__Task instructions__:
Using the text on stock options and stock-based compensation, decide whether each of these statements agrees with it, answering yes or no and quoting the deciding words exactly: (a) The FASB issued SFAS 148 in December 2002. (b) The Company has already adopted the fair value based method. (c) The assumptions include an expected dividend yield of 0% for all three years.

__Provided text__:

The weighted average fair value of options granted during the year was calculated using the Black-Scholes
option-pricing model with the following assumptions:
For the year ended February 28, 2004 March 1, 2003 March 2, 2002
Number of options granted (000’s) 1,574 956 2,978
Weighted average Black-Scholes value of each option $ 16.57 $ 8.58 $ 12.00
Assumptions:
Risk free interest rate 3.0% 4.5% 4.0%
Expected life in years 4.0 3.5 3.5
Expected dividend yield 0% 0% 0%
Volatility 70% 70% 75%
2. Adoption of Accounting Policies
(a) Stock-based compensation
In December 2002, the FASB issued SFAS 148,
Accounting for Stock-Based Compensation. SFAS
148 amends SFAS 123 to provide alternative
methods of transition for a voluntary change to the
fair value based method of accounting for stock-
based compensation. There was no effect on the
Company’s results of operations and financial
position for SFAS 148, as the Company has not yet
adopted the fair value based method.

__Material supplied__:

AlIn5N3P3 [No. 156] was studied in DFT-LDA, where its N(E) within ~0.4 eV of EF equals 0.067 states/eV per atom.

Within HSE, Rh3RuSr8 [No. 221] is found to have a N(E) within ~0.4 eV of EF of 0.624 states/eV per atom, a G_VRH of 11.06 GPa, a VRH-averaged elastic modulus E of 29.81 GPa, an elastic stiffness coefficient c11 of 79.71 GPa, an elastic stiffness coefficient c12 of 9.07 GPa and an elastic stiffness coefficient c44 of 3.70 GPa.

Within AM05, Al2InPd9 [No. 71] is found to have a N(E) within ~0.4 eV of EF of 0.573 states/eV per atom.

Co2Ga3Ni [No. 123] was studied in AM05, where its N(E) within ~0.4 eV of EF equals 0.532 states/eV per atom.

RhRuSn4 [No. 97] was studied in r²SCAN+D3(BJ) (remark: doubtful), where its N(E) within ~0.4 eV of EF equals 0.425 states/eV per atom and its E_mix (ref. RuSn2 and RhSn2, both I4/mcm) equals -8.488 meV atom⁻¹.

Within GAM, AlBa2GaSn2Zn4 [No. 38] is found to have a N(E) within ~0.4 eV of EF of 0.366 states/eV per atom and an E_mix (ref. BaZn2AlSn and BaZn2GaSn, both I4mm) of -1.678 meV atom⁻¹.

Within r²SCAN, In2N2P3Sc3 [No. 12] is found to have a N(E) within ~0.4 eV of EF of 0.139 states/eV per atom.

Au4Pt5 [No. 139] was studied in SCAN, where its N(E) within ~0.4 eV of EF equals 0.849 states/eV per atom.

GaIr2SiSr2 [No. 99] was studied in TPSS, where its N(E) within ~0.4 eV of EF equals 0.483 states/eV per atom.

AgGa2HgLa [No. 22] was studied in GGA-PBEsol, where its N(E) within ~0.4 eV of EF equals 0.406 states/eV per atom and its maximum phonon frequency at Γ (simulation cell) equals 241.9 cm⁻¹.

Within r²SCAN, Al2C4Mo3Nb3 [No. 156] is found to have a N(E) within ~0.4 eV of EF of 0.555 states/eV per atom.

Within r²SCAN, Cu3HgTi4 [No. 139] (remark: doubtful: the cells may be in different spin or electronic states, so their differences needn't come from the stated change) is found to have a N(E) within ~0.4 eV of EF of 1.107 states/eV per atom and an E_mix (ref. TiHg and TiCu, both P4/mmm) of 59.31 meV atom⁻¹.

CLa2SnSr [No. 123] was studied in rev-vdW-DF2, where its N(E) within ~0.4 eV of EF equals 0.386 states/eV per atom.

Within MS-B86bl, Ga2Ir [No. 71] is found to have a N(E) within ~0.4 eV of EF of 0.406 states/eV per atom.

Ag4CaSr5Zn2 [No. 12] was studied in BEEF-vdW, where its N(E) within ~0.4 eV of EF equals 0.759 states/eV per atom.

Within BEEF-vdW, AlCrCu [No. 129] is found to have a N(E) within ~0.4 eV of EF of 0.486 states/eV per atom.

O2Ru [No. 205] was studied in r²SCAN, where its N(E) within ~0.4 eV of EF equals 0.508 states/eV per atom, its G_VRH equals 164.2 GPa, its VRH-averaged elastic modulus E equals 418.8 GPa, its elastic stiffness coefficient c11 equals 506.5 GPa, its elastic stiffness coefficient c12 equals 213.0 GPa and its elastic stiffness coefficient c44 equals 176.9 GPa. Experimentally, it has a C44 of 144 GPa (Brillouin scattering).

Pd3V [No. 123] was studied in r²SCAN, where its N(E) within ~0.4 eV of EF equals 0.928 states/eV per atom and its maximum phonon frequency at Γ (simulation cell) equals 266.8 cm⁻¹.

Hg2LaMg2 [No. 69] was studied in HSE, where its N(E) within ~0.4 eV of EF equals 0.589 states/eV per atom and its maximum phonon frequency at Γ (simulation cell) equals 256.3 cm⁻¹.

Within DFT-LDA, NNb3P3Ta [No. 8] is found to have a N(E) within ~0.4 eV of EF of 0.226 states/eV per atom.

Within GGA-PBEsol, Cu3Ga [No. 221] is found to have a N(E) within ~0.4 eV of EF of 0.298 states/eV per atom.

Within PBEsol+SOC, Pt4Au [I4/m] is found to have a N(E) within ~0.4 eV of EF of 1.186 states/eV per atom.

Al2NP [No. 123] was studied in HSE, where its N(E) within ~0.4 eV of EF equals 0.117 states/eV per atom and its maximum phonon frequency at Γ (simulation cell) equals 560.9 cm⁻¹.

Within GGA-PBEsol, Cu4AlGaS6 [Cm] (-1.2% biaxial strain in the (001) plane) is found to have a N(E) within ~0.4 eV of EF of 0.483 states/eV per atom, an E(ε) − E(0) of 2.495 meV atom⁻¹ and an average in-plane normal stress (+ tensile, − compressive) of -1.877 GPa.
Computed values

the aqueous speciation reaction [Si(C₂H₄NO₂)₂(OH)₂] + H₂O = [Si(C₂H₄NO₂)₂(OH)₃]^- + H^+ (ligand, in any protonation state: glycinate) was studied in r2SCAN-D4/SMD//B3LYP-D4 with 12 explicit outer waters (remark: the same calculation in ωB97M-V/SMD missed its lab check; the method's mean absolute error on like measurements is 2.6 log units), where its acid dissociation exponent at 25 °C equals 11.9.
the dissociation equilibrium [Pb(NH₂OH)(H₂O)₅]²⁺ ⇄ H⁺ + [Pb(NH₂OH)(OH)(H₂O)₂]⁺ + 2 H₂O in aqueous medium (ligand, in any protonation state: hydroxylamine) was studied in ωB97M-V/SMD//B3LYP-D4 with 12 explicit outer waters (remark: this method missed its lab check; the method's mean absolute error on like measurements is 1.6 log units), where its acid dissociation exponent at 25 °C equals 8.4 and its standard Gibbs energy of reaction (Δ_rG°) at 25 °C equals 48.1 kJ mol⁻¹.
the aqueous equilibrium [WOF5]⁻ + H2O ⇌ [WOF5(OH)]²⁻ + H⁺ was studied in ωB97M-V/C-PCM//B3LYP-D4 with no outer waters and a literature proton hydration energy (remark: the same calculation in ωB97M-V/SMD missed its lab check), where its acid dissociation exponent at 25 °C equals 12.2.
the aqueous equilibrium [Si(C2H4NO2)(OH)3] + H2O ⇌ [Si(C2H4NO2)(OH)4]⁻ + H⁺ (ligand, in any protonation state: glycinate) was studied in r2SCAN-D4/SMD//B3LYP-D4 with no outer waters and a literature proton hydration energy (remark: the same calculation in ωB97M-V/SMD missed its lab check; the method's mean absolute error on like measurements is 4.0 log units), where its acid dissociation exponent at 25 °C equals 8.8.
Within ωB97M-V/C-PCM//B3LYP-D4 with no outer waters and a literature proton hydration energy, the acid dissociation [Ce(HO₂)₂(H₂O)₅]⁺ ⇌ [Ce(HO₂)₂(OH)(H₂O)₄] + H⁺ in water (ligand, in any protonation state: peroxide) (remark: the same calculation in ωB97M-V/SMD missed its lab check) is found to have an acid dissociation exponent at 25 °C of 12.5.
Within ωB97M-V/SMD//B3LYP-D4 with 12 explicit outer waters plus a DLPNO-CCSD(T) correction found without them, the dissociation of protonated C₆H₅NO₂ in water (C₆H₆NO₂⁺ ⇌ C₆H₅NO₂ + H⁺) (ligand, in any protonation state: picolinate) (remark: the method's mean absolute error on like measurements is 1.0 log units) is found to have an acid dissociation exponent at 25 °C of 1.1.
Within ωB97M-V/SMD//B3LYP-D4 with 12 explicit outer waters, the aqueous equilibrium [Sn(OH)(H2O)3]⁺ ⇌ [Sn(OH)2(H2O)] + H2O + H⁺ (remark: this method missed its lab check; the method's mean absolute error on like measurements is 1.6 log units) is found to have an acid dissociation exponent at 25 °C of 6.2 and a standard Gibbs energy of reaction (Δ_rG°) at 25 °C of 35.5 kJ mol⁻¹.
Within ωB97M-V/SMD//B3LYP-D4 with 12 explicit outer waters, the aqueous equilibrium HBr ⇌ Br⁻ + H⁺ (remark: the method's mean absolute error on like measurements is 1.1 log units; a species often fell apart among outer waters) is found to have an acid dissociation exponent at 25 °C of -12.6 and a standard Gibbs energy of reaction (Δ_rG°) at 25 °C of -71.7 kJ mol⁻¹.
the acid dissociation [Ni(C₆H₄O₂)(H₂O)₄] ⇌ [Ni(C₆H₄O₂)(OH)(H₂O)₃]⁻ + H⁺ in water (ligand, in any protonation state: catecholate) was studied in ωB97M-V/SMD//B3LYP-D4 with no outer waters and a literature proton hydration energy (remark: this method missed its lab check; the method's mean absolute error on like measurements is 4.1 log units; a structure keeps a stray imaginary mode), where its acid dissociation exponent at 25 °C equals 13.8 and its standard Gibbs energy of reaction (Δ_rG°) at 25 °C equals 78.7 kJ mol⁻¹.
Within ωB97M-V/SMD//B3LYP-D4 with no outer waters and a literature proton hydration energy, the deprotonation of aqueous [In(NH₂OH)(H₂O)₅]³⁺ to give [In(NH₂OH)(OH)(H₂O)₄]²⁺ and H⁺ (ligand, in any protonation state: hydroxylamine) (remark: this method missed its lab check; the method's mean absolute error on like measurements is 4.1 log units) is found to have an acid dissociation exponent at 25 °C of -2.7 and a standard Gibbs energy of reaction (Δ_rG°) at 25 °C of -15.3 kJ mol⁻¹.
the acid dissociation [NbO(C₂H₄NO₂)(OH)₂(H₂O)] ⇌ [NbO(C₂H₄NO₂)(OH)₃]⁻ + H⁺ in water (ligand, in any protonation state: glycinate) was studied in ωB97M-V/SMD//B3LYP-D4 with 12 explicit outer waters (remark: this method missed its lab check; the method's mean absolute error on like measurements is 1.6 log units), where its acid dissociation exponent at 25 °C equals 4.2 and its standard Gibbs energy of reaction (Δ_rG°) at 25 °C equals 24.2 kJ mol⁻¹.
the aqueous equilibrium [NbOF2(OH)2(H2O)]⁻ ⇌ [NbOF2(OH)3]²⁻ + H⁺ was studied in ωB97M-V/C-PCM//B3LYP-D4 with no outer waters and a literature proton hydration energy (remark: the same calculation in ωB97M-V/SMD missed its lab check), where its acid dissociation exponent at 25 °C equals 13.0.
Computed values

C15 ScIr2 by optB88-vdW => a 7.400 Å; vs measured: a = 7.347 Å (C15)
GdAg2 (I4/mmm) by DFT (PBEsol) => formation energy per atom -0.3 eV/atom
Zr2Ag (I4/mmm) by BEEF-vdW, with its ensemble's spread => formation energy per atom -0.1 eV/atom
corundum-type Mg4Ta2O9, single point on the r2SCAN geometry by QSGW => computed band gap 8.2 eV
hexagonal PtPb by RPBE => mean atomic volume 24 Å^3/atom; vs measured: volume 21.49 Å³/atom (diffraction)
Pb3Bi(PO4)3 (Cc) by r²SCAN+rVV10 => binding energy per atom relative to free atoms 5.10 eV/atom
BaB6 (Pm-3m), using the HSE06-relaxed structure by QSGW with the vertex => computed band gap 0.7 eV
Nb2AlC MAX phase (P63/mmc) by r²SCAN0 => mean atomic volume 14 Å^3/atom
GdRh (Pm-3m) by BEEF-vdW => formation energy per atom -0.8 eV/atom; vs measured: formation enthalpy -140 kJ/mol, or -0.75 eV/atom (298 K, high temperature calorimetry)
orthorhombic PdSe2 by r²SCAN+D3 => a 5.765 Å, b-axis lattice constant 5.892 Å, c 7.722 Å; vs measured: a = 5.741, b = 5.866, c = 7.691 Å (powder, on the paper's own axes)
BaMn2As2 (I4/mmm) by revTPSS => mean atomic volume 22 Å^3/atom
Rb(H2SeO3)(HSeO3) (P212121) by PBE0 => computed band gap 6.5 eV; vs measured: optical gap 4.84 eV (single crystal, 293 K, optical absorption edge)
Cs2AgVS4 (Fddd) by BEEF-vdW => formation energy per atom -1.0 eV/atom
Co3O4 (Fd-3m) by optB88-vdW => formation energy per atom -1.3 eV/atom; vs measured: formation enthalpy -854 kJ/mol (298 K)
orthorhombic ZnGeN2 (Pna21) by DFT (r2SCAN) => computed band gap 2.2 eV; vs measured: band gap 3.2 eV (powder, diffuse reflectance at room temperature)
orthorhombic perovskite SmScO3 by r²SCAN+rVV10 => elastic tensor component C33 300 GPa, elastic tensor component C44 90.1 GPa, elastic tensor component C66 110 GPa
Rb5Li6B11O22 (C2), single point on the r2SCAN geometry by B3LYP => computed minimum vertical gap between the valence and conduction bands 6.54 eV
Li2CdGeS4 (Pmn21), on the r2SCAN structure by G0W0 from PBE => computed minimum vertical gap between the valence and conduction bands 3.80 eV; vs measured: band gap 3.15 eV
blythite (Mn5Si3O12) by DFT-LDA => bulk modulus B_0 155 GPa; vs measured: bulk modulus 151.6 GPa (garnet (blythite), isothermal, high-pressure X-ray diffraction)
Cs2PdSe8 (I41/acd) by hybrid DFT (HSE06) => mean atomic volume 36 Å^3/atom
otavite (CdCO3) (R-3c) by r²SCAN, Reuss's bound, as under hydrostatic pressure => bulk modulus B_0 98 GPa; vs measured: bulk modulus 97 GPa
Si2ON2 (Cmc21) by optB86b-vdW => bulk modulus B_0 113 GPa
MnSn2 (I4/mcm) by rVV10 => m_spin(Mn) 2.46 Bohr magnetons; vs measured: ordered moment 2.36 μB (CuAl2 (C16) type, for Mn, 77 K, neutron diffraction)
orthorhombic I (Cmce), r2SCAN+rVV10 optimized structure by G0W0 from r²SCAN, plus r²SCAN's shift by spin-orbit coupling => computed minimum vertical gap between the valence and conduction bands 2.11 eV; vs measured: band gap 1.3 eV
Heusler Ni2HfAl (Fm-3m) by HSE06+D3 => mean atomic volume 13 Å^3/atom
bixbyite Sc2O3 by RPBE => G_iso 76.6 GPa, effective isotropic Young modulus Y 197 GPa, polycrystalline Poisson's ratio ν 0.288, elastic tensor component C11 252 GPa, elastic tensor component C12 106 GPa, elastic tensor component C13 106 GPa; vs measured: shear modulus 90 GPa (cubic, 293 K), Young's modulus 200 GPa (cubic), Poisson's ratio 0.288 (polycrystal, 99.8% dense, ultrasonic pulse-echo)
YNi2B2C (I4/mmm) by revPBE+D3 => bulk modulus B_0 196 GPa; vs measured: bulk modulus 180 GPa (body-centred tetragonal borocarbide, single crystal, resonant ultrasound spectroscopy)
beta-K2SO4-type Tl2SeO4 by DFT (PBEsol) (remark: it relaxed far from the starting structure) => mean atomic volume 19 Å^3/atom; vs measured: volume 18.91 Å³/atom (diffraction)
K2B4O7 (P-1) by B3LYP => computed minimum vertical gap between the valence and conduction bands 6.74 eV
rock-salt LuN by DFT (PBEsol) => formation energy per atom -1.9 eV/atom; vs measured: formation enthalpy -72.2 kcal/mol (NaCl type)
chalcopyrite CdSiAs2, single point on the r2SCAN geometry by HSE06, changed by as much as spin-orbit coupling changes the semilocal one => computed band gap 1.4 eV; vs measured: band gap 1.6 eV
fluorite ZrO2 by optB86b-vdW => TO phonon wavenumber at the Brillouin zone centre 245 cm-1; vs measured: zone-centre TO phonon 354 cm⁻¹ (fluorite)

__Answer space__:
(a) Yes: "In December 2002, the FASB issued SFAS 148".
(b) No: "the Company has not yet adopted the fair value based method".
(c) Yes: "Expected dividend yield 0% 0% 0%".